In some nations the people who own guns go to jail, whether or not they commit crimes with them. Imagine how many Americans would get locked up if that were the case here? In this country you probably know fewer people that don't own guns than do. So maybe it's time to tell our legislators to stop creating so many damned laws and start earnestly repealing a bunch of them. One in a hundred citizens in prison in unconscionable and way too expensive.

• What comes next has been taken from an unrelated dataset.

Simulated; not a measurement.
{"formula": "CrMoSe2S2", "space_group": "P-6m2", "property": "magnetic ordering temperature, exchange couplings and magnons", "method": {"name": "r²SCAN linear response, with a classical Monte Carlo", "program": "The DFT code and UppASD 6.0.2", "known_error": "On insulators it came within a fifth of the measured ordering temperature for 10 of 16 in our first test, but within a quarter for only 3 of 11 in a second, where it gave 0.5 to 5 times the measured one."}, "notes": ["These values belong to the calculated collinear order, which may well not be the real one, and another order would have others.", "The spins are turned slightly, with all the electrons free to relax, and the energy is mapped on E = −Σ J e·e over pairs of unit vectors, so a positive J favours parallel spins.", "The response is on a k-mesh of 64 points, with 252 empty bands and a smearing of 0.05 eV.", "The model leaves out anisotropy, which can hold a collinear order against a small gain.", "The Curie–Weiss temperature is much rougher than an ordering temperature, and can have the wrong sign where couplings compete.", "A coupling's neighbours are the number of such pairs that an atom of its first site has, on average.", "With the same couplings, quantum spins S would have mean-field and Curie–Weiss temperatures (S + 1)/S times as large as these classical ones.", "For Cr, Mn, Fe and Ni, r²SCAN's couplings are about 1.1 to 1.7 times too strong (judging by Alaei et al., arXiv:2504.15764). Classical spins order too low, which partly hides that in the temperature.", "The remaining notes are on the crystal's structure and ground state.", "r²SCAN+rVV10 can choose the wrong magnetic order, or give one to a crystal that really has none."], "caution": "Some of these results are doubtful; see the notes after them.", "structure": {"cell": {"a": 3.221, "c": 12.692}, "sites": [["Cr", "1a", 0, 0, 0], ["Mo", "1d", "1/3", "2/3", 0.5], ["Se", "2h", "1/3", "2/3", 0.1254], ["S", "2g", 0, 0, 0.3786]], "relaxed_in": "r²SCAN+rVV10", "starting_structure": "a calculated one, made by putting other elements into a structure from the Materials Project or the Crystallography Open Database and relaxing it with the learned potential PET-OMat"}, "values": {"neel_temperature_K": null, "mean_field_temperature_K": null, "curie_weiss_temperature_K": -1330, "model_keeps_the_order": false, "magnon_bandwidth_meV": null, "mean_spins_with_what_they_induce_μB": {"Cr": 1.56}, "chief_couplings": [{"pair": "Cr–Cr", "distance_Å": 3.22, "neighbours": 2, "spins": "opposed", "J_meV": -89.7}, {"pair": "Cr–Cr", "distance_Å": 3.22, "neighbours": 4, "spins": "half opposed", "J_meV": -31.6}, {"pair": "Cr–Cr", "distance_Å": 5.59, "neighbours": 2, "spins": "opposed", "J_meV": -19.1}, {"pair": "Cr–Cr", "distance_Å": 5.59, "neighbours": 2, "spins": "parallel", "J_meV": -1.7}, {"pair": "Cr–Cr", "distance_Å": 6.43, "neighbours": 2, "spins": "opposed", "J_meV": 15.0}, {"pair": "Cr–Cr", "distance_Å": 6.43, "neighbours": 2, "spins": "opposed", "J_meV": -0.6}, {"pair": "Cr–Cr", "distance_Å": 6.46, "neighbours": 2, "spins": "parallel", "J_meV": -5.8}]}, "ground_state": {"method": "r²SCAN+rVV10", "program": "dft", "energy_above_hull_meV_per_atom": 89, "magnetic_order": "antiferromagnetic"}, "notes_on_the_results": {"notes": ["In this calculation it is an insulator. That is judged on a k-mesh, between whose points so narrow a gap may close.", "All of one atom's couplings add up to: Cr +202 meV. In such a sum each counts as positive where it favours this order. The model fades them out between 7 and 14 Å, and each sum is of the faded ones, though the chief couplings are given whole. Pairs that the crystal's symmetry relates have different couplings in this order, which no Heisenberg model on a rigid lattice would give. The couplings are therefore averaged, and then add up to: Cr +79.8 meV. In the model, parallel spins lie 212 meV per spin above this order, with the structure held.", "Cooled in UppASD, the model ends in a spiral or canted state, 28 meV per spin below this order. That gain is 41.6% of the cooled state's energy. In that state the Cr–Cr pairs at 3.22 Å that are opposed in this order have a mean cosine of 0.00, and the Cr–Cr pairs at 3.22 Å that are parallel in this order have a mean cosine of −1.00. That is for the averaged couplings. With those that were calculated, a small turn lowers this order's energy.", "In a classical Monte Carlo (UppASD) the cooled state orders at 168 K, against 529 K in mean field. Since that state isn't the collinear order that was calculated, neither of its temperatures is given as a value. Couplings from small turns may not hold so far from the calculated order, so they suggest only that turning some spins would lower it. In one direction its order has next to no stiffness, since its layers or chains are hardly coupled or since couplings cancel, and a lone layer or chain of such spins never quite orders. So the Monte Carlo's figure is only an estimate: the temperature at which the order spreads across the finite sample that was simulated, or across one of its layers. Whether and where the real crystal orders would depend on its anisotropy and on quantum fluctuations, which are left out.", "The remaining notes are on the crystal's structure and ground state.", "The crystal's relaxation moved far from the starting structure.", "The crystal's relaxation began in space group Amm2 with 6 atoms in the primitive cell, and ended within 0.03 Å of the higher symmetry of space group P-6m2.", "Calculated moments can open a gap as narrow as this crystal's in one that is really a metal, as r²SCAN's do in TaSe₂, though a real gap may also be wider."]}, "run_times": {"this_property": ["r²SCAN single point (24 atoms, 48 k-points, spin-polarised, light settings): 17 s on 16 vCPUs (AMD EPYC).", "r²SCAN single point with exchange couplings (24 atoms, 64 k-points, spin-polarised): 12 min on 16 vCPUs (AMD EPYC).", "UppASD, classical Heisenberg Monte Carlo temperature scan with the model's ground state (4 spins and 172 couplings per cell, supercells of some thousands of spins): 77 s on 16 vCPUs (AMD EPYC).", "Together these used 3.6 vCPU-hours."]}}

A society can and must regulate morals to a degree and has an obligation to establish courts of law and protect society from the harm that criminals do. But we don't get to outlaw homosexuality, prostitution or addiction any more than we get to outlaw freckles or being left-handed. That's an impossiblity. Let's just grow the hell up already and recognize we're a large nation in a large world and there's bound to be a lot of things that get on our nerves. There's just not a lot of these things that we can lock in a steel box and pretend they've gone away. No, we've made it a lot worse with our criminal academies. We've spent too much money, hurt too many people and created a monster we must now dismantle. Tear down those walls, America.